*The problem*: Nothing beyond the line containing "r2SCAN gives tetragonal" should be printed; print each line exactly from the first line of the listing below through it.

*Working data*:
DFT results

r2SCAN gives tetragonal YHf<sub>2</sub>Rh<sub>3</sub> [P4/mmm] a density of electronic states g(E) within roughly 0.2 eV on either side of the Fermi level of 0.737 states/eV per atom.

PBEsol predicts that a (110)-oriented monoclinic Ni<sub>5</sub>As surface [C2/m] (slab thickness = 8.1 Å) has a density of electronic states g(E) within roughly 0.2 eV on either side of the Fermi level of 1.536 states/eV per atom.

PBEsol gives a (100)-oriented monoclinic Rh<sub>6</sub>CoPt<sub>2</sub> surface [C2/m] (slab thickness = 21.6 Å) a density of electronic states g(E) within roughly 0.2 eV on either side of the Fermi level of 1.499 states/eV per atom, a spin polarisation in the vicinity of the Fermi level of 1.87 % and a largest on-site spin moment of 1.849 Bohr magnetons.

PBEsol gives a thin film exposing the (10-10) face of Sr<sub>2</sub>Cu<sub>3</sub>Al<sub>6</sub> (thickness: approx. 13 Å, indexing: ordered cell, substitution: Ag for outermost Cu) (remark: doubtful) a density of electronic states g(E) within roughly 0.2 eV on either side of the Fermi level of 0.417 states/eV per atom.

r2SCAN gives a (100)-oriented tetragonal Sr<sub>2</sub>CuFeO<sub>3</sub>S surface [P4/nmm] (slab thickness = 3.8 Å) a density of electronic states g(E) within roughly 0.2 eV on either side of the Fermi level of 0.240 states/eV per atom, a spin polarisation in the vicinity of the Fermi level of -74.56 % and a largest on-site spin moment of 3.687 Bohr magnetons.

r2SCAN gives trigonal Ni<sub>2</sub>AgCuAl<sub>6</sub> [P3m1] a density of electronic states g(E) within roughly 0.2 eV on either side of the Fermi level of 0.183 states/eV per atom.

r2SCAN predicts that a (110)-oriented tetragonal Au<sub>5</sub>Zn<sub>4</sub>Al surface [P4/mmm] (slab thickness = 4.5 Å) has a density of electronic states g(E) within roughly 0.2 eV on either side of the Fermi level of 0.314 states/eV per atom.

PBEsol gives a (100)-oriented orthorhombic InAu<sub>3</sub>Sn surface [Pmmn] (slab thickness = 3.7 Å) (remark: doubtful) a density of electronic states g(E) within roughly 0.2 eV on either side of the Fermi level of 0.331 states/eV per atom.

r2SCAN gives a (11-20)-oriented rhombohedral calcium ruthenium trioxide surface [R-3c] (slab thickness = 5.5 Å) (remark: doubtful: the cell isn't fully relaxed) a density of electronic states g(E) within roughly 0.2 eV on either side of the Fermi level of 0.331 states/eV per atom, a spin polarisation in the vicinity of the Fermi level of -90.83 % and a largest on-site spin moment of 1.140 Bohr magnetons.

PBEsol gives a thin film exposing the (10-10) face of Nb<sub>2</sub>RuAl<sub>3</sub> (thickness: approx. 13 Å, indexing: ordered cell, substitution: Si for outermost Al) a density of electronic states g(E) within roughly 0.2 eV on either side of the Fermi level of 0.628 states/eV per atom.

HSEsol predicts that a (11-20)-oriented hexagonal ordered Ba<sub>0.75</sub>Sr<sub>0.25</sub> surface [P-6m2] (slab thickness = 6.4 Å) has a density of electronic states g(E) within roughly 0.2 eV on either side of the Fermi level of 1.461 states/eV per atom.

LDA gives a (110)-oriented monoclinic Y<sub>8</sub>Zn<sub>2</sub>In surface [C2/m] (slab thickness = 14.4 Å) a density of electronic states g(E) within roughly 0.2 eV on either side of the Fermi level of 1.178 states/eV per atom.

PBEsol predicts that a (110)-oriented orthorhombic Ti<sub>3</sub>Ge surface [Cmcm] (slab thickness = 10.0 Å) has a density of electronic states g(E) within roughly 0.2 eV on either side of the Fermi level of 1.040 states/eV per atom.

HSE06 predicts that a (10-10)-oriented trigonal LaScNi<sub>2</sub>Sn<sub>2</sub> surface [P-3m1] (slab thickness = 15.3 Å) has a density of electronic states g(E) within roughly 0.2 eV on either side of the Fermi level of 0.426 states/eV per atom.

HSE06 predicts that a (100)-oriented tetragonal Ru<sub>2</sub>CoAl<sub>3</sub> surface [P4/nmm] (slab thickness = 8.3 Å) has a density of electronic states g(E) within roughly 0.2 eV on either side of the Fermi level of 0.352 states/eV per atom.

HSE06 gives the (010) surface of Hf2Au8Zn [Immm] (9.8 Å film) a density of electronic states g(E) within roughly 0.2 eV on either side of the Fermi level of 0.324 states/eV per atom.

According to DFT (r2SCAN), Ba2Cu3 [R-3m, #166] has a bulk modulus of 31 GPa. At the r²SCAN+rVV10 level, Cs2TcBr5F [I4mm] shows a hole mass (in the ab plane) of 4.4 m_e and a hole mass (along c) of 3.9 m_e. At the r²SCAN+rVV10 level, Na2TlGdI6 [C2] shows a formation energy of -1.35 eV/atom. At the r²SCAN+rVV10 level, Cu2MnTe3 [P21/m, #11] shows an electrons per atom (filled shells, Te 5p) of 4.5 and a band centre from the Fermi level (filled shells, Te 5p) of -2.96 eV. At the DFT (r2SCAN) level, MgRh6Sb4 [P-6m2, #187] shows a permittivity at 633 nm (ε1) of 4.3 and a permittivity at 633 nm (ε2) of 17. According to DFT (r2SCAN), Ca2GaTcO6 [P21/c] has a magnetisation of 0.21 T and a spin polarisation at Fermi level of 100 %. At the DFT (r2SCAN) level, MnFeB [Cmcm, #63] shows a mean Bader basin volume (Mn) of 9.3 Å³, a mean Bader basin volume (Fe) of 11.6 Å³ and a mean Bader basin volume (B) of 7.6 Å³. According to r²SCAN+rVV10 shifted to the HSE06 gap, BaGdAgSe2S [Cmcm, #63] has a calculated onset above band gap of 0.54 eV, an onset of direct absorption at 10 per μm of 3.33 eV, a direct absorption at 589 nm of 0.00 per μm and an efficiency of an ideal solar cell 0.5 μm thick by direct absorption of 6.7 %. At the r²SCAN+rVV10 level, K3SnTe3 [P21/c, #14] shows a gap slope with pressure of 15.3 meV/GPa, a calculated gap slope with log volume of -0.24 eV, a calculated least direct gap slope with log volume of -0.13 eV and a hydrostatic bulk modulus of 15.6 GPa. At the DFT (r2SCAN) level, Tl3VO4 [Imm2, #44] shows an elastic constant (C44) of 9.7 GPa, an elastic constant (C55) of 9.7 GPa and an elastic constant (C66) of 10.2 GPa. According to r²SCAN+rVV10, C6H5N3O3 [P21/c, #14] has an electron density of states mass of 10 m_e, an effective density of conduction states at 300 K of 8.2e+20 per cm³, a distance to the next conduction band of 0.00 eV, a hole mass of 46 m_e, a hole density of states mass of 18 m_e and an effective density of valence states at 300 K of 1.9e+21 per cm³. According to r²SCAN+rVV10, La6CoI10 [P-1, #2] has an electrons per atom (filled shells, La 5d) of 2.0, a band centre from the valence band top (filled shells, La 5d) of -2.71 eV, an electrons per atom (filled shells, La 4f) of 0.2, a band centre from the valence band top (filled shells, La 4f) of -2.34 eV, an electrons per atom (filled shells, Co 3d) of 7.7 and a band centre from the valence band top (filled shells, Co 3d) of -1.90 eV. At the r²SCAN+U shifted to the HSE06 gap level, SrMn(SO4)2 [R-3, #148] shows an onset of direct absorption at 1 per μm of 7.60 eV, a calculated onset above band gap of 1.31 eV, an onset of direct absorption at 10 per μm of 8.06 eV, a direct absorption at 589 nm of 0.00 per μm and an efficiency of an ideal solar cell 0.5 μm thick by direct absorption of 0.0 %. At the r²SCAN+rVV10 level, CsCuS6 [P-1] shows a hole mass (at 8° from [101]) of 1.3 m_e, a hole mass (at 25° from the normal to the bc plane) of 2.0 m_e and a hole mass (normal to the ac plane) of 3.7 m_e. According to DFT (r2SCAN), FeCo6Al5 [Cmmm, #65] has a resistivity times mean free path along worst axis of 70.5 ×10⁻¹⁶ Ω m². At the r²SCAN+U level, KFe(CO3)(PO4) [P21, #4] shows a formation energy of -1.91 eV/atom. According to r²SCAN+U, Sr2CoRuO6 [C2/m, #12] has an elastic constant (C44) of 65.1 GPa, an elastic constant (C55) of 89.0 GPa, an elastic constant (C66) of 56.5 GPa, an elastic constant (C15) of -2.0 GPa, an elastic constant (C25) of -3.8 GPa and an elastic constant (C35) of 0.5 GPa. At the r²SCAN+rVV10 level, ordered La2Br2.5Cl0.5 [C2/m, #12] shows a reflectance (450 nm) of 21 %, a reflectance (550 nm) of 33 %, a reflectance (633 nm) of 44 % and a reflectance (650 nm) of 46 %. At the r²SCAN+rVV10 level, Ca7PoBr12 [R-3] shows a formation energy of -2.20 eV/atom. According to DFT (r2SCAN), Pd9PtSn2 [P4/mmm] has a nearest neighbours (Pd–Sn) of 2.78 Å, a nearest neighbours (Pd–Pd) of 2.79 Å and a nearest neighbours (Pd–Pt) of 2.79 Å. According to DFT (r2SCAN), YSc2Zn [Immm] has a formation energy of -0.17 eV/atom. At the r²SCAN+rVV10 level, TlHgRuCl6 [C2, #5] shows a sizes of spin moments (with spin-orbit coupling, Ru) of 0.71 μB and a net spin moment (with spin-orbit coupling) of 0.99 μB per formula unit. According to r²SCAN+rVV10, C12H14AgF6N6Sb [C2/c] has a distance to the next valence band of 0.00 eV. According to r²SCAN+U+rVV10, V(C4O4)(OH)·3H2O [P-1, #2] has a net magnetic moment of 0.10 μB/atom.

First-principles data

As measured, unstrained Hf2SSe3 (alloy, P-3m1) has a band gap of 1.35 eV (300 K, optical absorption edge). Hf2SSe3 (space group P3m1) (-1% biaxial strain in the (0001) plane) was studied in HSE06, where its theoretical smallest direct gap equals 1.979 eV.
Within r2SCAN+D3(BJ), Sc₂CI₂ (space group P3̄m1, no. 164) (-1% biaxial strain in the (0001) plane) is found to have an energy relative to the unstrained cell of 2.881 meV/atom and a mean in-plane stress, positive in tension of -1.945 GPa.
Within PBEsol, Mn₃NbZn₈ (space group P3m1, no. 156) is found to have a magnetic moment of 0.6 μB per atom.
Within PBEsol, Pt₂Ni₃TiAl₆ (space group Amm2, no. 38) is found to have a density of states within about 0.4 eV of the Fermi level of 0.473 states/eV per atom.
ZrCo2Sb2 (space group P-3m1) (at 1.5 GPa) was studied in r2SCAN, where its density of states within about 0.2 eV of the Fermi level equals 0.696 states/eV per atom.
Within PBEsol+DMFT, MnAl₂TiO₆ (space group R3, no. 146) (-0.5% biaxial strain in the (0001) plane) (remark: not the ground state) is found to have a largest lasting moment of a d shell in the paramagnet of 4.817 μB and a largest instantaneous moment of a d shell of 4.835 μB.
Within r2SCAN, CoPtPd₂Si₅ (space group P3m1, no. 156) (+3% uniaxial strain along [0001], other dimensions held) is found to have a mean distance to the nearest neighbour of 2.363 Å, a shortest distance from Co to its first shell of neighbours of 2.178 Å and a longest distance from Co to its first shell of neighbours of 2.688 Å.
Ni₈Bi₂P (space group Immm, no. 71) was studied in PET-OMat-S (machine-learned potential), where its shear modulus (Hill average) equals 28.84 GPa, its Young's modulus (Hill average) equals 80.60 GPa, its Poisson's ratio (Hill average) equals 0.398, its longitudinal speed of sound in a polycrystal equals 4.102 km/s, its transverse speed of sound in a polycrystal equals 1.692 km/s and its elastic Debye temperature equals 237.9 K.
When HgS (F-43m) is measured, the optical gap is 0.54 eV (film, absorption edge from transmission and reflection). zinc-blende HgS (+3.6% uniaxial strain along [110]) was studied in HLE16, where its theoretical smallest direct gap equals 0.568 eV.
Within CHGNet 0.3.0 (machine-learned potential), V₆Cr₂Mo₃In (space group Immm, no. 71) (at 9 GPa) is found to have a volume of 14 Å³ per atom.
C₈H₇BrO₂ (space group P1̄, no. 2) (at 6 GPa) was studied in DSH, where its theoretical band gap equals 4.0 eV.
Pb3GeO8 (space group P2) (-4.5% biaxial strain in the (001) plane) was studied in PBEsol, where its volume equals 12 Å³ per atom.
Mn₂Li₅Ga (space group Pbam, no. 55) was studied in PBEsol, where its bulk modulus equals 31 GPa.
Within PBEsol, YSO (space group Cm, no. 8) (Cm order with 82% unlike pairs) is found to have a volume of 18 Å³ per atom.
Within PBEsol, CeIrAl4Ga2 (space group P4/mmm) (+6.75% shear strain between [110] and [001]) is found to have a density of states within about 0.2 eV of the Fermi level of 0.918 states/eV per atom, an energy relative to the unstrained cell of 17.14 meV/atom and a shear stress of 4.498 GPa.
Within PET-OMat-S (machine-learned potential), Lu₃Fe₂Co₆Ni (space group R3̄m, no. 166) is found to have a volume of 14 Å³ per atom.
Within WC, NiAuAgIn₂ (space group P3m1, no. 156) is found to have a density of states within about 0.2 eV of the Fermi level of 0.484 states/eV per atom.
Within r2SCAN, Sr₃V₂Se₇ (space group I4/mmm, no. 139) is found to have a magnetic moment of 0.2 μB per atom.
Within PBEsol, Mg2LuSbO6 (space group R3) is found to have an electron effective mass of 0.39 electron masses.
Within r2SCAN, TaNb₂N₃ (space group Immm, no. 71) (at 3 GPa) is found to have a longest distance from N to its first shell of neighbours of 2.272 Å and a change in volume of -0.947 %.
Within PBEsol+SOC, UHg₂ (space group P6/mmm, no. 191) (+1.2% biaxial strain in the (0001) plane) is found to have a density of states within about 0.2 eV of the Fermi level of 1.605 states/eV per atom, a largest spin moment on one atom of 2.705 μB and a largest orbital moment on one atom, in size of 1.945 μB.
C₂₀H₁₈ (space group C2, no. 5) was studied in r2SCAN+D4, where its electron effective mass equals 3.15 electron masses.
Within HSE06, Y3ScO6 (space group R3) (+1.6% uniaxial strain along [0001]) is found to have a volume of 14 Å³ per atom.
Ba₄Pt₂AuZn (space group P6̄m2, no. 187) was studied in r2SCAN, where its volume equals 40 Å³ per atom.
Within optB86b-vdW, MgZnLa₂Al₂ (space group Immm, no. 71) is found to have a theoretical band gap of 0.0 eV.
BaFeSbO₆ (space group P312, no. 149) (spins alternating (10-10) planes) was studied in r2SCAN, where its volume equals 15 Å³ per atom.
marcasite FeTe₂ (space group Pnnm, no. 58) was studied in rev-vdW-DF2, where its density of states within about 0.2 eV of the Fermi level equals 0.132 states/eV per atom.
Pd₅Zn₄Al (space group P4/mmm, no. 123) was studied in r2SCAN, where its formation energy equals -0.7 eV per atom.
C₂Cl₄N₃P (space group Cmcm, no. 63) (at 0.5 GPa) was studied in GW (G0W0@PBEsol), where its theoretical smallest direct gap equals 5.973 eV.
VMo₈ (space group I4/mmm, no. 139) (+0.8% biaxial strain in the (001) plane) was studied in PET-OMat-S (machine-learned potential), where its volume equals 16 Å³ per atom.
Co₅Ni₃Ag₂ (space group Amm2, no. 38) was studied in PBEsol, where its magnetic moment equals 1.0 μB per atom.
Within rev-vdW-DF2, Ag₂N₂C₂SO (space group Pm, no. 6) is found to have a lattice constant a of 3.630 Å, a lattice constant b of 6.564 Å, a lattice constant c of 5.778 Å, a density of 3.810 g/cm³, a mean distance to the nearest neighbour of 1.477 Å and a β of the conventional cell of 90.63 °.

*Task response*:
DFT results

r2SCAN gives tetragonal YHf<sub>2</sub>Rh<sub>3</sub> [P4/mmm] a density of electronic states g(E) within roughly 0.2 eV on either side of the Fermi level of 0.737 states/eV per atom.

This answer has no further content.